The rest, of course, is history: Disney hired JJ Abrams and others to develop what became The Force Awakens and used nothing of Lucas' concepts for the eventual new trilogy. "George immediately got upset as they began to describe the plot and it dawned on him that we weren’t using one of the stories he submitted during the negotiations," Iger says. "George knew we weren’t contractually bound to anything, but he thought that our buying the story treatments was a tacit promise that we’d follow them, and he was disappointed that his story was being discarded. I’d been so careful since our first conversation not to mislead him in any way, and I didn’t think I had now, but I could have handled it better. George felt betrayed, and while this whole process would never have been easy for him, we’d gotten off to an unnecessarily rocky start."

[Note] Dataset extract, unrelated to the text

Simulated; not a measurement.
{"series": "A free film of a compound in the phase tetragonal (P4₂/nmc) with (101) faces, 6 layers of cations thick, at its crystal's own lattice, bare, doped with 1 × (1 La for the host's cation and 1 interstitial H) in the cell", "what_changes": "the compound", "about": "These values are gathered from the members' own records, and the series may have further members that aren't given here. A pair of members is compared in the methods that have both. The methods disagree on it if two put it in opposite orders, each by more than any stated margin, and it's otherwise too close to tell if one is within that margin. Signs are counted likewise. A percentage is null where the mean size is within the margin. Agreement between methods doesn't show that they're right.", "quantities": [{"quantity": "the segregation energy from the middle to the top layer, in eV for each atom of the first-named dopant", "methods_and_checks": ["Single points, in VASP unless another code is named, on r²SCAN+rVV10 structures that the learned potential PET-MAD searched, at 0 K with static nuclei. One-shot HSE06 is HSE06's energy and levels on r²SCAN+rVV10's orbitals, without self-consistency. r²SCAN+rVV10's segregation energies, against 4 estimated from annealed surfaces (Y in ZrO2 and Al2O3, Ca in MgO and Mg in Al2O3): 143% off on average (our mark is 50%), and 3 are too large in size; 4 of 4 have the right sign. This missed our marks. Their trends across dopants, and the solution energies, are unchecked. A search with twice the effort, from another seed, found a lower form, by over 0.05 eV a cell, in 4 of 35 of the dopants' depths that keep their phase. The largest gain was 1.05 eV a cell, or 70% of their mean solution energy."], "members": [{"member": "HfO2", "note": "Its record lists doubts.", "r²SCAN+rVV10": -3.114, "r²SCAN": -3.038, "PBEsol": -2.805, "LDA": -2.94, "one-shot HSE06": -3.059}, {"member": "ZrO2", "r²SCAN+rVV10": -2.557, "r²SCAN": -2.45, "PBEsol": -2.385, "LDA": -2.647, "one-shot HSE06": -2.511}, {"member": "Hf0.5Zr0.5O2", "note": "Its record lists doubts.", "r²SCAN+rVV10": -2.703, "r²SCAN": -2.576, "PBEsol": -2.46, "LDA": -2.727, "one-shot HSE06": -2.577}], "agreement": {"margin": 0.03, "all methods": {"on_each_member's_sign": {"agree": 3, "disagree": 0}, "on_each_pair's_order": {"agree": 3, "disagree": 0}}, "r²SCAN against r²SCAN+rVV10": {"on_each_member's_sign": {"agree": 3, "disagree": 0}, "on_each_pair's_order": {"agree": 3, "disagree": 0}, "mean_difference": 0.103, "mean_absolute_difference_as_percent_of_the_mean_size": 3.7, "mean_absolute_difference_in_changes_between_members_as_percent_of_their_mean_size": 9.2}, "PBEsol against r²SCAN+rVV10": {"on_each_member's_sign": {"agree": 3, "disagree": 0}, "on_each_pair's_order": {"agree": 3, "disagree": 0}, "mean_difference": 0.241, "mean_absolute_difference_as_percent_of_the_mean_size": 8.6, "mean_absolute_difference_in_changes_between_members_as_percent_of_their_mean_size": 24.6}, "LDA against r²SCAN+rVV10": {"on_each_member's_sign": {"agree": 3, "disagree": 0}, "on_each_pair's_order": {"agree": 3, "disagree": 0}, "mean_difference": 0.02, "mean_absolute_difference_as_percent_of_the_mean_size": 3.4, "mean_absolute_difference_in_changes_between_members_as_percent_of_their_mean_size": 47.4}, "one-shot HSE06 against r²SCAN+rVV10": {"on_each_member's_sign": {"agree": 3, "disagree": 0}, "on_each_pair's_order": {"agree": 3, "disagree": 0}, "mean_difference": 0.0757, "mean_absolute_difference_as_percent_of_the_mean_size": 2.7, "mean_absolute_difference_in_changes_between_members_as_percent_of_their_mean_size": 14.4}}}, {"quantity": "the segregation energy from the middle to the second layer, in eV for each atom of the first-named dopant", "methods_and_checks": ["Single points, in VASP unless another code is named, on r²SCAN+rVV10 structures that the learned potential PET-MAD searched, at 0 K with static nuclei. One-shot HSE06 is HSE06's energy and levels on r²SCAN+rVV10's orbitals, without self-consistency. r²SCAN+rVV10's segregation energies, against 4 estimated from annealed surfaces (Y in ZrO2 and Al2O3, Ca in MgO and Mg in Al2O3): 143% off on average (our mark is 50%), and 3 are too large in size; 4 of 4 have the right sign. This missed our marks. Their trends across dopants, and the solution energies, are unchecked. A search with twice the effort, from another seed, found a lower form, by over 0.05 eV a cell, in 4 of 35 of the dopants' depths that keep their phase. The largest gain was 1.05 eV a cell, or 70% of their mean solution energy."], "members": [{"member": "HfO2", "note": "Its record lists doubts.", "r²SCAN+rVV10": -0.84, "r²SCAN": -0.873, "PBEsol": -0.831, "LDA": -0.844, "one-shot HSE06": -0.957}, {"member": "ZrO2", "r²SCAN+rVV10": -0.338, "r²SCAN": -0.321, "PBEsol": -0.432, "LDA": -0.545, "one-shot HSE06": -0.402}, {"member": "Hf0.5Zr0.5O2", "note": "Its record lists doubts.", "r²SCAN+rVV10": -0.36, "r²SCAN": -0.34, "PBEsol": -0.437, "LDA": -0.555, "one-shot HSE06": -0.41}], "agreement": {"margin": 0.03, "all methods": {"on_each_member's_sign": {"agree": 3, "disagree": 0}, "on_each_pair's_order": {"agree": 2, "disagree": 0, "too_close_to_tell": 1}}, "r²SCAN against r²SCAN+rVV10": {"on_each_member's_sign": {"agree": 3, "disagree": 0}, "on_each_pair's_order": {"agree": 2, "disagree": 0, "too_close_to_tell": 1}, "mean_difference": 0.00133, "mean_absolute_difference_as_percent_of_the_mean_size": 4.6, "mean_absolute_difference_in_changes_between_members_as_percent_of_their_mean_size": 10.6}, "PBEsol against r²SCAN+rVV10": {"on_each_member's_sign": {"agree": 3, "disagree": 0}, "on_each_pair's_order": {"agree": 2, "disagree": 0, "too_close_to_tell": 1}, "mean_difference": -0.054, "mean_absolute_difference_as_percent_of_the_mean_size": 11.7, "mean_absolute_difference_in_changes_between_members_as_percent_of_their_mean_size": 20.5}, "LDA against r²SCAN+rVV10": {"on_each_member's_sign": {"agree": 3, "disagree": 0}, "on_each_pair's_order": {"agree": 2, "disagree": 0, "too_close_to_tell": 1}, "mean_difference": -0.135, "mean_absolute_difference_as_percent_of_the_mean_size": 26.4, "mean_absolute_difference_in_changes_between_members_as_percent_of_their_mean_size": 40.4}, "one-shot HSE06 against r²SCAN+rVV10": {"on_each_member's_sign": {"agree": 3, "disagree": 0}, "on_each_pair's_order": {"agree": 2, "disagree": 0, "too_close_to_tell": 1}, "mean_difference": -0.077, "mean_absolute_difference_as_percent_of_the_mean_size": 15.0, "mean_absolute_difference_in_changes_between_members_as_percent_of_their_mean_size": 13.3}}}, {"quantity": "the segregation energy from the second to the top layer, in eV for each atom of the first-named dopant", "methods_and_checks": ["Single points, in VASP unless another code is 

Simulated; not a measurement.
{"formula": "NaInGa2I4", "space_group": "P2/m", "property": "electric field gradients and quadrupole couplings", "method": {"name": "r²SCAN+rVV10", "program": "dft", "known_error": "In our tests on 74 crystals, 83 quadrupole couplings of various elements lay typically 10% from the measured ones, and within 25% four times in five, though small ones can be far off."}, "notes": ["The gradients are for atoms at rest. Vzz is the tensor's principal value of largest size. A coupling is the size of eQVzz/h, for the isotope's tabulated quadrupole moment Q (Stone, IAEA, INDC(NDS)-0833, 2021). A site's number counts its element's sites in the structure's order.", "Spin–orbit coupling is left out, which can move the gradients at and beside In and I. In our tests it moved some heavy elements' by next to nothing, and Bi's in Bi₂Se₃ by over half.", "The remaining notes are on the crystal's structure and ground state.", "The gap of a halide in r²SCAN+rVV10 is typically 25 to 35% too narrow, by our tests."], "caution": "Some of these results are doubtful; see the notes after them.", "values": {"sites": {"Na": {"Vzz_1e21_V_per_m2": 0.058, "asymmetry": 0.92, "isotope": "23Na", "quadrupole_coupling_size_MHz": 0.146, "highest_NQR_line_MHz": 0.082}, "In": {"Vzz_1e21_V_per_m2": -0.48, "asymmetry": 0.7, "isotope": "115In", "quadrupole_coupling_size_MHz": 9.05, "highest_NQR_line_MHz": 1.45}, "Ga1": {"Vzz_1e21_V_per_m2": -0.152, "asymmetry": 0.77, "isotope": "69Ga", "quadrupole_coupling_size_MHz": 0.627, "highest_NQR_line_MHz": 0.343}, "Ga2": {"Vzz_1e21_V_per_m2": -0.26, "asymmetry": 0.59, "isotope": "69Ga", "quadrupole_coupling_size_MHz": 1.09, "highest_NQR_line_MHz": 0.574}, "I1": {"Vzz_1e21_V_per_m2": -3.26, "asymmetry": 0.04, "Vzz_axis": "along its bonds to Ga and Na", "isotope": "127I", "quadrupole_coupling_size_MHz": 54.2, "highest_NQR_line_MHz": 16.3}, "I2": {"Vzz_1e21_V_per_m2": 3.26, "asymmetry": 0.54, "Vzz_axis": "along its bonds to Ga and In", "isotope": "127I", "quadrupole_coupling_size_MHz": 54.2, "highest_NQR_line_MHz": 15.5}}}, "structure": {"cell": {"a": 8.051, "b": 4.64, "c": 8.13, "beta": 109.22}, "sites": [["Na", "1a", 0, 0, 0], ["In", "1f", 0, 0.5, 0.5], ["Ga", "1e", 0.5, 0.5, 0], ["Ga", "1g", 0.5, 0, 0.5], ["I", "2m", 0.2584, 0, 0.7644], ["I", "2n", 0.25, 0.5, 0.2389]], "relaxed_in": "r²SCAN+rVV10", "starting_structure": "a calculated one from the Alexandria database"}, "ground_state": {"method": "r²SCAN+rVV10", "program": "dft", "energy_above_hull_meV_per_atom": 103, "magnetic_order": "none"}, "notes_on_the_results": {"notes": ["By Löwdin's projections, I1's p orbital along the axis of Vzz holds 1.80 electrons, and the two across it 1.71 each on average; I2's p orbital along the axis of Vzz holds 1.71 electrons, and the two across it 1.80 each on average. These counts move charge from anions to cations, so they compare only between sites with like neighbours, and to about 0.03 electron. In our tests an imbalance of under 0.2 electron followed the gradient poorly.", "Where the asymmetry is near 1, Vzz's sign and axis say little."]}, "run_times": {"this_property": ["r²SCAN+rVV10 single point with electric field gradients (8 atoms, 140 k-points): 27 s on 4 vCPUs (Intel Xeon).", "r²SCAN+rVV10 single point (8 atoms, 140 k-points): 44 s on 4 vCPUs (Intel Xeon).", "Together these used 4.7 vCPU-minutes."]}}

As for the finished product, Iger reports that Lucas wasn't all that thrilled with The Force Awakens. “He didn't hide his disappointment. 'There’s nothing new,' he said. In each of the films in the original trilogy, it was important to him to present new worlds, new stories, new characters, and new technologies. In this one, he said, 'There weren’t enough visual or technical leaps forward. He wasn’t wrong, but he also wasn’t appreciating the pressure we were under to give ardent fans a film that felt quintessentially Star Wars."

According to the Reporter, Lucas won't comment on the book, but he certainly hasn't been shy about his opinions in the past. As for Iger's book, The Ride of A Lifetime: Lessons Learned From 15 Years As CEO Of The Walt Disney Company is on sale. Next week: Iger reveals how Zazu told him to "sod off"...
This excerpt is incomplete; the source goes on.